The web projects that ultimately became Sandhills Development started ten years ago and the company then looks nothing like it does today. We have come a great way and grown significantly, but we are still discovering every day how much further there is to go and how much more we have to learn.
In those first few years I never would have anticipated that we'd grow to 24 people or that our team would span seven countries. I never anticipated surpassing $3,000,000 a year in revenue, nor that we'd have 20% profit margins. I never expected to be the CEO of anything beyond a 1-3 person company, yet here I am.
Today I have the privilege of looking back over the last ten years and remembering the many great experiences, memories, and hardships that led up to where we are now.
Our first ten years were largely unguided. We moved in a lot of different directions without much direction, and we moved fast. Today we move much slower but we're now much more intentional about everything we do.
We've discovered the importance of being intentional with how we lay out the internals of the business. We've found why it matters that we put a lot of thought into how we communicate, and how we plan, and how we build.
I am now less involved in the day-to-day development and support work of our products, and that has afforded me time to focus my sight forward. I know very well that what got us here isn't going to be enough to get us through the next decade.

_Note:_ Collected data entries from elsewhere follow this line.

Estimates from a network trained on simulations (not first-principles results).

## YIn2Bi2Te (P63/mmc), (10-12) surface
ML-r²SCAN results
work function: 4.1 eV

## barium copper germanide (BaCuGe) (P2$_1$3), (2 0 1) surface plane
ML-r2SCAN+rVV10 results
work function: 3.1 eV

## sodium magnesium zinc antimonide (Na$_2$MgZnSb$_2$) (Ibam), (1 1 0) surface plane, from the bulk band edges
ML-r²SCAN results
ionization potential: 3.4 eV

## Cu-Ir-Ga compound CuIrGa (Pnma)
ML-GGA-PBEsol results
formation energy: -0.2 eV/atom

## Ag1 K2 S2 Sb1 Se2 (Pnn2), Se self-interstitial, at the chemical potential limit most favorable to the defect
ML-r2SCAN+rVV10 with HSE06 band edges results
remark: further charges may be stable
formation energy with Fermi level in mid gap: 0.9 eV

## Ba-Ca-Cu compound BaCa$_4$Cu (Pmma)
ML-r²SCAN results
predicted band gap: 0.0 eV

## barium radium terbium oxide (BaRaTb$_4$O$_8$) (C2)
ML-r²SCAN results
formation energy: -3.5 eV/atom

## Zn$_{0.875}$Cd$_{0.125}$O–Ga$_{0.6875}$Al$_{0.3125}$N heterointerface on Al$_{0.625}$Ga$_{0.375}$N(0001)
ML-HSE06 + SOC results
remark: this method failed a lab check
electron barrier from the first layer into the second: 1.1 eV

## ScAl3Se6 (P2/m)
ML-HSE results
predicted band gap: 2.0 eV

## potassium gallium indium telluride (K$_2$GaInTe$_4$) (I$\bar{4}$), Te antisite on the Ga site
ML-HSE results
remark: further charges may be stable
transition level above valence band (0/-1): 1.0 eV

## RbKHf4W4AlN (P2/m)
ML-r²SCAN results
predicted band gap: 0.0 eV

## copper manganese oxide (Cu$_2$Mn$_3$O$_8$) (C2/m), (1 0 0) surface plane, from the bulk band edges
ML-r²SCAN results
ionization potential: 6.2 eV

## Al2 N4 Si1 Zn1 (Cm)
ML-evGW0 results
predicted band gap: 5.6 eV

## As7 Cs21 Sr8 Te8 (P$\bar{3}$m1), As vacancy
ML-r2SCAN with HSE06 band edges results
remark: further charges may be stable
transition level above valence band (+1/0): 1.6 eV

## Au1 Pt4 Sc7 Y1 Zn7 (Pm)
ML-r²SCAN results
bulk modulus: 105 GPa

## ZnCr2Se4 (Fd-3m)
ML-r²SCAN results
remark: without LO-TO splitting
highest zone-center phonon: 297 cm-1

At the ML-r2SCAN+rVV10 level, Im-3m Mo(110) on I4/m Hf5Te4(110) (remark: this method failed a lab check) shows a work per unit area to separate the interface into two free surfaces of 2.40 J m⁻².
At the ML-r2SCAN+rVV10 level, Ra2PrInTe5 [Cmc21] shows a bulk elastic modulus of 31.0 GPa.
At the ML-r2SCAN+rVV10 with HSE06 band edges level, Pd (111) bonded to SiC (11−20) (4H structure) shows a φBn of 1.77 eV.
At the ML-r²SCAN level, Sc20Ni2IrPd6Au3 [I-42m] shows a Drude plasma frequency of 1.47 eV.
According to ML-r²SCAN, Hf2ZrNi3PdAs4 [Pm] has a Drude plasma frequency of 0.99 eV.
According to ML-r2SCAN+rVV10, the orthorhombic Y4C5 (010)/tetragonal Hf3Te2 (001) interface (remark: this method failed a lab check) has a work per unit area to separate the interface into two free surfaces of 0.99 J m⁻².
At the ML-GGA-PBEsol level, MnSn2Bi5Se12 [P-4] shows a room-temperature resistivity of 190 μΩ·cm.
According to ML-r2SCAN+rVV10 with HSE06 band edges, the Au (100)/ML PdSe2 contact (remark: this method failed a lab check) has a φBn of 0.80 eV.
At the ML-r2SCAN+rVV10 level, InScSb2 (100) [P-4m2] shows a surface energy σ of 0.64 J m⁻².
At the ML-r²SCAN level, amorphous N-H-B-Si (26 at.% H, 25 at.% B and 11 at.% Si, balance N, 2.616 g/cm3) (remark: a learned potential made the glass) shows an ε(0) of 7.37.
According to ML-r²SCAN, a film of NiGa on CdSe (000-1) has an interface energy E_int of 0.87 J m⁻².
At the ML-r2SCAN+U+rVV10 on a learned potential's paths level, K vacancy (V_K) diffusion in Cs2KCoCl6 [Immm] (ion charge: 1, path: the easiest) shows a migration barrier of 0.95 eV.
Predictions of a model fitted to DFT for materials that may not exist (not simulated directly).

glassy AlSiCaOxNy (Al:Si:Ca = 63:31:6, O:N = 52:48) was studied in ML-r²SCAN with HSE06's shift (remark: a learned potential made the glass; this method failed a lab check), where its estimated band gap energy by the Tauc method equals 4.76 eV.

According to ML-r²SCAN+rVV10, monolayer BiOCl on TiSe2 has an unrelaxed work of separation W_sep of 0.22 J m⁻².
At the ML-r²SCAN+rVV10 level, single-layer MoSSe (Se side down) contacted by ZrSiS shows an unrelaxed work of separation W_sep of 0.30 J m⁻².
According to ML-r²SCAN+rVV10, single-layer phosphorene contacted by Sb(01-12) has an unrelaxed work of separation W_sep of 0.40 J m⁻².
According to ML-r²SCAN+rVV10, single-layer PdSe2 contacted by Re(0001) has an unrelaxed work of separation W_sep of 4.02 J m⁻².
At the ML-r²SCAN+rVV10 level, single-layer WSe2 contacted by VN(100) shows an unrelaxed work of separation W_sep of 0.53 J m⁻².
According to ML-r²SCAN+rVV10, monolayer antimonene on NiSi2(111) has an unrelaxed work of separation W_sep of 0.79 J m⁻².
At the ML-r²SCAN+rVV10 level, single-layer GeS contacted by ZrC(100) shows an unrelaxed work of separation W_sep of 1.03 J m⁻².
At the ML-r²SCAN+rVV10 level, single-layer Bi2Se3 contacted by Mo(110) shows an unrelaxed work of separation W_sep of 4.78 J m⁻².
According to ML-r²SCAN+rVV10, monolayer Sb2Te3 on As(01-12) has an unrelaxed work of separation W_sep of 0.35 J m⁻².
At the ML-r²SCAN+rVV10 level, single-layer HfS2 contacted by Au(111) shows an unrelaxed work of separation W_sep of 0.53 J m⁻².
At the ML-r²SCAN+rVV10 level, monolayer GaTe on ZrC(100) shows an unrelaxed work of separation W_sep of 0.44 J m⁻².
At the ML-r²SCAN+rVV10 level, monolayer α-In2Se3 (octahedral In down) on Sb(0001) shows an unrelaxed work of separation W_sep of 0.29 J m⁻².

Neural-network predictions for known or invented materials:

crystal, symmetry, case, functional, remark, result
amorphous Te0.53Pb0.3Ti0.17O1.7, -, -, ML-r2SCAN with HSE06's shift, a learned potential made the glass; this method failed a lab check, estimated Tauc gap 3.55 eV
TiC, P6_3/mmc, (10-11) slab, ML-r²SCAN, -, surface energy 2.46 J/m²
amorphous Cu0.71Mg0.29, -, -, ML-r²SCAN, a learned potential made the glass; the modulus is about 15% above a fully relaxed glass's, Young's modulus 74 GPa
K2CN4O5, P2_1/c, Ga_N defect, "an ML model of the study of a defect (r2SCAN, against HSE06's band edges, with one trapped carrier's self-interaction removed)", further charges may be stable, "defect's formation energy in mid-gap, under the growth that favours it 2.70 eV"
CaFP3, P21/m, -, ML-r²SCAN, -, energy of formation -1.49 eV per atom
TiMgO3, R-3c, -, ML-r2SCAN and HSE06, -, static permittivity 68
Ca2Pd(PS4)2·2H2O, P-1, (001) surface, ML-r2SCAN+U+rVV10, -, ionization potential 6.26 eV
"amorphous GaTiOxNy (Ga:Ti = 62:38, O:N = 67:33)", -, -, ML-r2SCAN with HSE06's shift, a learned potential made the glass; this method failed a lab check, estimated Tauc gap 3.36 eV
amorphous Al40Si22Mg19Sr19 oxide, -, -, an ML model of a learned potential, -, density 3.11 g/cm³
Ba2DyHf2Zr2AsO14, P3m1, -, ML-r²SCAN, without LO-TO splitting, top optical phonon 809 cm⁻¹
Ti11Mn9B3Pt3C4, R-3m, (0001) slab, ML-r²SCAN, -, surface energy 1.81 J/m²
V2ScSrO7, R3m, "one vanadium and one scandium atom with their lattice sites swapped, charge: 0", ML-r2SCAN+U, -, energy to exchange two nearby atoms 0.77 eV
W, -, Si as a dilute alloying solute, ML-r²SCAN, -, heat of solution from its element 0.53 eV
TaPaAc2Si2O12, Pc, -, ML-r²SCAN, -, mean electron mass 39 electron masses
GeOS, P2_13, "V_O[0] defect, under oxygen-rich conditions", ML-r²SCAN, -, defect formation energy 2.90 eV
AlBaAsO, P6_3mc, at T = 300 K, ML-r²SCAN, -, isotopically pure lattice thermal conductivity 7.4 W/(m K)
Machine-learning estimates for real and hypothetical materials (not first-principles results)

Crystal & Symmetry & Method & Formation energy [eV per atom] \\
\hline
cubic Rb$_{2}$CdNiF$_{6}$ & Fm$\bar{3}$m & ML-r2SCAN+U & -2.7 \\
C24H26N8 & P-1 & ML-r2SCAN+rVV10 & 0.0 \\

# Learned estimates of DFT results for known or invented materials (not calculations)

We ran ML-r2SCAN+rVV10 on Pbca PdS2(001) on Pmc21 AlInN2(110) [wurtzite (10-10)], fit 2 (remark: this method failed a lab check) and found that its work of separation W_sep is 0.77 J/m2.

When triclinic Ti21Al9SiHg7B21 (No. 1) is calculated with ML-DFT-PBEsol, the E_form is -0.72 eV atom⁻¹.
Surrogate-model predictions for materials that may not exist (not simulated directly)

crystal & theory & unrelaxed work of separation W_sep [J m-2] \\
\hline
W(110) contact to 1L InSe & ML-r2SCAN+rVV10 & 4.24 \\
NbSe2 contact to 1L SnSe2 & ML-r2SCAN+rVV10 & 0.25 \\
Mo(100) contact to 1L WSe2 & ML-r2SCAN+rVV10 & 1.53 \\
monolayer SnS on 1T-TaS2 & ML-r2SCAN+rVV10 & 0.38 \\
ZrTe2 contact to 1L ZrSe2 & ML-r2SCAN+rVV10 & 0.25 \\
NiAl(110) contact to 1L MoSi2N4 & ML-r2SCAN+rVV10 & 0.33 \\
Re(10-10) contact to 1L ZrS3 & ML-r2SCAN+rVV10 & 4.91 \\
AuAl2(111) contact to 1L WSi2N4 & ML-r2SCAN+rVV10 & 0.30 \\
monolayer PtSe2 on Td-MoTe2 & ML-r2SCAN+rVV10 & 0.28 \\
monolayer h-BN on Ru(10-10) & ML-r2SCAN+rVV10 & 0.74 \\
monolayer ZrS2 on Rh(110) & ML-r2SCAN+rVV10 & 2.37 \\
CoSi2(110) contact to 1L antimonene & ML-r2SCAN+rVV10 & 1.36 \\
cubic VPd3S4 [P-43m, cubic] by ML-r²SCAN => plasma frequency 2.21 eV
tetragonal AlGa10ZnHf4 [P4mm, tetragonal] by ML-r²SCAN => plasma frequency 4.44 eV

Machine-learning estimates for real and hypothetical materials (not calculations)

[ML-r²SCAN] BaPt4Cu (P-6m2): shear modulus G = 64 GPa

# Surrogate-model predictions for possibly hypothetical materials (not calculations)

ML-r2SCAN run on Ti3Ga2PdPt9Au (No. 195) finished: interconnect figure of merit ρλ = 28.6 ×10⁻¹⁶ Ω m²
ML-r2SCAN run on Hf8Mn3FeC4 (No. 6) finished: interconnect figure of merit ρλ = 32.1 ×10⁻¹⁶ Ω m²
ML-r2SCAN run on LaZr3Ni4Sb9As5 (No. 166) finished: interconnect figure of merit ρλ = 30.4 ×10⁻¹⁶ Ω m²
ML-r2SCAN run on YAu8Ga4 (No. 139) finished: interconnect figure of merit ρλ = 14.2 ×10⁻¹⁶ Ω m²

compound	space group	method	reflectivity (650 nm) [%]
cerium rhodium boride (CeRhB)	P4/nmm	ML-r2SCAN	52.9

Estimates from a network trained on simulations for materials that may not exist (not simulated directly):

Calculations on glassy B0.5Nb0.22Na0.19Ta0.09O1.62 with ML-r2SCAN+rVV10 (remark: a learned potential made the glass) yield a dens. of 3.49 g/cc.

Properties predicted by machine learning for possibly hypothetical materials (not simulated directly).

ML-r2SCAN+rVV10 gives ZrB₂ (0001) (P6/mmm)/CaSnF₆ (112̄0) (R3̄) a shortest distance across of 2.1 Å.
Task: estimate the ML-r2SCAN meta-GGA result for Sr2RhSe3F [Pnma].
Answer: total (electronic + ionic) dielectric constant 15.7

Task: estimate the ML-r2SCAN meta-GGA result for Rb2HfSi3O9 [P6_3/m].
Answer: total (electronic + ionic) dielectric constant 7.6

Q: What does ML-r2SCAN meta-GGA give for magnesium beryllium sulfide (Mg3BeS4) [I-42m]?
A: The total (electronic + ionic) dielectric constant is 6.7.

Task: estimate the ML-r2SCAN meta-GGA result for lutetium tin oxide (Lu2Sn2O7) [C2/m].
Answer: total (electronic + ionic) dielectric constant 10.3

Task: estimate the ML-r²SCAN and r²SCAN+rVV10 result for BaSr2Ge3S9 [P-1].
Answer: total (electronic + ionic) dielectric constant 11.6

Q: What does ML-r²SCAN+U+rVV10 and HSE06 give for strontium calcium nitride (Sr3Ca9N8) [R-3]?
A: The total (electronic + ionic) dielectric constant is 16.9.

Task: estimate the ML-r²SCAN and r²SCAN+rVV10 result for CsLi4Ga2I8Br3 [P2].
Answer: total (electronic + ionic) dielectric constant 6.19

Q: What does ML-r²SCAN and PBEsol+U give for silver magnesium lead sulfide (Ag2MgPbS4) [Pmn2_1]?
A: The total (electronic + ionic) dielectric constant is 11.7.

Q: What does ML-r2SCAN meta-GGA give for RbLaCrWO8 [Cmc2_1]?
A: The total (electronic + ionic) dielectric constant is 9.1.

Q: What does ML-r²SCAN and HSE06 give for ScCuB5O10 [Ibam]?
A: The total (electronic + ionic) dielectric constant is 7.0.

Q: What does ML-r2SCAN meta-GGA give for calcium titanium nitride (CaTiN2) [Pnma]?
A: The total (electronic + ionic) dielectric constant is 34.0.

Q: What does ML-r²SCAN+U and HSE06 give for GeVSbO6 [P4_2nm]?
A: The total (electronic + ionic) dielectric constant is 12.7.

I spent most of the last ten years working in the business; now I work on the business to ensure our roots are strong.
It still feels odd for me when I realize I do very little programming, but I know beyond any doubt that my time is best spent in bigger picture projects. I've touched on this subject a number of times, most recently in my 2018 and 2017 year in review posts.
My focus today is building an organization that can persist through turmoil and remain firmly grounded. For that, we need established roots and clear goals for the future. There are a lot of goals a business like ours can have. We could strive to make the best eCommerce platform or greatest membership tool. We could aim for 100,000 paying customers or we could aim for the largest user base. These are all perfectly fine goals but we've found specific goals like these do not drive nor motivate us in the best way. They're rooted in vanity and don't really matter.
Hitting a milestone of 100,000 installs or $100,000 / month of sales are great achievements that feel great, but in reality they're just numbers. Once we have hit them, what's next? 200,000 and $200,000? Vanity metrics give us targets but they're not goals to be driven by. They're not objectives. For the future of Sandhills Development to be secure, we need clearly defined objectives that guide us.
I don't know precisely what our goals of the future will be, but our last ten years have helped me recognize a few things that are important for us. This has led us to embracing two core tenants: time and freedom
We recognize now more than ever that the single most valuable resource we each have is time. It's not infinite and we must do whatever we can to help our team and our customers gain back more of their time. That means less time in the office, less time running businesses, less time wasted, and more time following our passions, whatever they may be.
Personal freedom that lets each of us make the best use of the time we have must be protected. Our goal as a business should be to enable as many freedoms as possible. Freedom to choose when and how to work. Freedom to choose when not to work. Freedom to choose family, friends, and life over work.
We have reached a point where we can be very intentional about choosing what is important to us, and the freedom to use our limited time in the best ways possible is at the top of our priority list.
The last two years for me have largely been focused on re-learning what it means to lead an organization and discovering what it takes to ensure Sandhills Development remains strong through the next decade. I've made a lot of mistakes but with the help of my team, we've made it through them all. Each time it's been a learning experience that digs our roots a little deeper, making us stronger.
So long as we keep laying down roots, we will be okay.